How about a dummy instead?

Obvs baby isn't going to consider a dummy to be as good as breastfeeding to sleep at first, but it's a route towards independant sleep given yours likes sucking (feeding) to sleep.

FATEdestiny · 02/08/2020 14:13

You could also go the gentle and slow route. The idea would be to unlatch baby from the breast and hold in your arms until put in cot.

Then in a managed and deliberate way, unlatch baby sooner. So start unlatching as soon as swallowing slows and instead of feeding to sleep, cuddle to sleep. Like described earlier, relatch if needed but the idea is to only give "Just enough" help to calm baby, then withdraw a bit (ie unlatch) so baby does the last bit of calming to sleep themself. Over time unlatch earlier in the feed so the settling to sleep starts to become cuddling, rather than feeding.
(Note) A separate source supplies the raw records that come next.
Simulation summary

In segregant at the Σ11 (113)[1-10] STGB in fcc Cu, substituting for Cu 2.2 Å from the boundary plane, one solute atom per 0.85 nm² by r²SCAN (remark: this method missed its lab check) -> energy of the segregated solute minus that of the solute on a substitutional site in bulk Cu -0.10 eV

Simulation summary

[r2SCAN meta-GGA] La4Sb3O4 (Amm2): imaginary part of the dielectric constant due to interband transitions at 3 eV = 5.8, imaginary part of the dielectric constant due to interband transitions at 5 eV = 5.6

homogeneous gas-phase protolytic reaction between Rh(CH2CHCH2)3 and N2H4 producing Rh(CH2CHCH2)2(NH2NH) and CH3CHCH2 | transition-state theory with Eckart tunneling on PW6B95-D3(BJ)//ωB97X-D3(BJ) (remark: the same calculation in ωB97M-V missed its lab check on rates) | log₁₀ of the rate coefficient in cm³ molecule⁻¹ s⁻¹ at 100 °C in the high-pressure limit: -24.6 | log₁₀ of the rate coefficient in cm³ molecule⁻¹ s⁻¹ at 200 °C in the high-pressure limit: -22.7 | log₁₀ of the rate coefficient in cm³ molecule⁻¹ s⁻¹ at 300 °C in the high-pressure limit: -21.3 | log₁₀ of the rate coefficient in cm³ molecule⁻¹ s⁻¹ at 400 °C in the high-pressure limit: -20.3
the gas-phase ligand exchange Ru(acac)2(CO)2 + SiH2Cl2 → Ru(acac)Cl(CO)2 + SiH2ClOC(CH3)(CHC(CH3)(O)), acac: acetylacetonate | transition-state theory with Eckart tunneling on PW6B95-D3(BJ)//ωB97X-D3(BJ) (ωB97X-V for some structures) (remark: not checked against measurements) | log₁₀ of the rate coefficient in cm³ molecule⁻¹ s⁻¹ at 100 °C in the high-pressure limit: -26.5 | log₁₀ of the rate coefficient in cm³ molecule⁻¹ s⁻¹ at 200 °C in the high-pressure limit: -24.2 | log₁₀ of the rate coefficient in cm³ molecule⁻¹ s⁻¹ at 300 °C in the high-pressure limit: -22.7 | log₁₀ of the rate coefficient in cm³ molecule⁻¹ s⁻¹ at 400 °C in the high-pressure limit: -21.5
the gas-phase ligand exchange TiCl4 + Al(C2H5)3 → Ti(C2H5)Cl3 + Al(C2H5)2Cl | transition-state theory with Eckart tunneling on ωB97M-V//ωB97X-D3(BJ) (remark: not checked against measurements; overstated, as the saddle lies below the reactants) | log₁₀ of the rate coefficient in cm³ molecule⁻¹ s⁻¹ at 100 °C in the high-pressure limit: -13.3 | log₁₀ of the rate coefficient in cm³ molecule⁻¹ s⁻¹ at 200 °C in the high-pressure limit: -13.7 | log₁₀ of the rate coefficient in cm³ molecule⁻¹ s⁻¹ at 300 °C in the high-pressure limit: -14.0 | log₁₀ of the rate coefficient in cm³ molecule⁻¹ s⁻¹ at 400 °C in the high-pressure limit: -14.1
gas-phase abstraction Ir(MeCp)(cod) + OH → Ir(cyclo[CH2CH2CHCHCH2CHCHCH])(MeCp) + H2O, cod: 1,5-cyclooctadiene | transition-state theory with Eckart tunneling on r2SCAN-D4//ωB97X-D3(BJ) (remark: not checked against measurements; overstated, as the saddle lies below the reactants) | log₁₀ of the rate coefficient in cm³ molecule⁻¹ s⁻¹ at 100 °C in the high-pressure limit: -9.3 | log₁₀ of the rate coefficient in cm³ molecule⁻¹ s⁻¹ at 200 °C in the high-pressure limit: -9.3 | log₁₀ of the rate coefficient in cm³ molecule⁻¹ s⁻¹ at 300 °C in the high-pressure limit: -9.7 | log₁₀ of the rate coefficient in cm³ molecule⁻¹ s⁻¹ at 400 °C in the high-pressure limit: -10.1
Calculated properties

r2SCAN+U predicts that B$_{2}$CoCuO$_{5}$ [P$\bar{1}$, #2] has a maximum on-site magnetic moment of 2.57 Bohr magnetons, a μ_0M_s of 0.00 T and an energetic preference for ferromagnetism over the lowest-lying alternative ordering of -12 meV per magnetic atom.
r2SCAN+U gives Cu2(BO3)(NO3) [C2] a maximum on-site magnetic moment of 0.69 Bohr magnetons, a μ_0M_s of 0.00 T and an energetic preference for ferromagnetism over the lowest-lying alternative ordering of -13 meV per magnetic atom.
r2SCAN gives Mn$_{8}$Si [P2$_{1}$/m, #11] a maximum on-site magnetic moment of 3.62 Bohr magnetons, a μ_0M_s of 0.12 T and an unsigned degree of spin polarisation at E$_{F}$ of 29 %.
r2SCAN+U+rVV10 predicts that Zn2MnSnO6 [P-31c] has a maximum on-site magnetic moment of 2.60 Bohr magnetons, a μ_0M_s of 0.00 T and an energetic preference for ferromagnetism over the lowest-lying alternative ordering of -3 meV per magnetic atom.
r2SCAN+U gives Mo$_{2}$O$_{3}$ [P6$_{3}$/mcm, #193] a maximum on-site magnetic moment of 1.63 Bohr magnetons, a μ_0M_s of 0.00 T and an energetic preference for ferromagnetism over the lowest-lying alternative ordering of -444.3 meV per magnetic atom.
HSE06 predicts that NaLaRe2O6 [Pmc21] has a maximum on-site magnetic moment of 1.21 Bohr magnetons, a μ_0M_s of 0.00 T and an energetic preference for ferromagnetism over the lowest-lying alternative ordering of -364 meV per magnetic atom.
r2SCAN gives Co$_{2}$FeHf$_{3}$N [P4mm, #99] (remark: the magnetic order is undecided) a maximum on-site magnetic moment of 1.95 Bohr magnetons, a μ_0M_s of 0.00 T and an unsigned degree of spin polarisation at E$_{F}$ of 0.00 %.
r2SCAN+rVV10 gives Mn$_{2}$Te$_{5}$Y$_{2}$ [R$\bar{3}$m, #166] a maximum on-site magnetic moment of 4.24 Bohr magnetons, a μ_0M_s of 0.00 T and an energetic preference for ferromagnetism over the lowest-lying alternative ordering of -271 meV per magnetic atom.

Greenwhale · 02/08/2020 17:46

@Ashmum0304 I have to say we are on a pretty similar track to you again!
This week I have managed to get her into her crib for naps-usually feed to sleep but the she rouses a bit in the transition to the crib and then I shush her with a hand on her belly and she goes off. I've even managed it one or two times when she's stirred to get her back asleep. To me this is huge progress.
I appreciate we still have the feeding to sleep going on but kind of hoping over perhaps even a couple/few months if it takes that long, that I can slowly put her in her crib sooner after feed, then straight after feed, then awake after feed etc and just slowly get her used to being awake in her crib to fall asleep in there without lots of tears. And if that fails, we won't exactly be far from the 6month mark so sleep training could be considered if I was still struggling.
Unfortunately our little one has decided at the start of the night she won't reliably fall to sleep when feeding this week so I've had to take to cosleeping at the start of the night after 2hrs+ of feeding and then she appears to sleep eventually. But then I can transfer her to her crib after that. I feel there will be lots of ups and downs in this sleeping journey!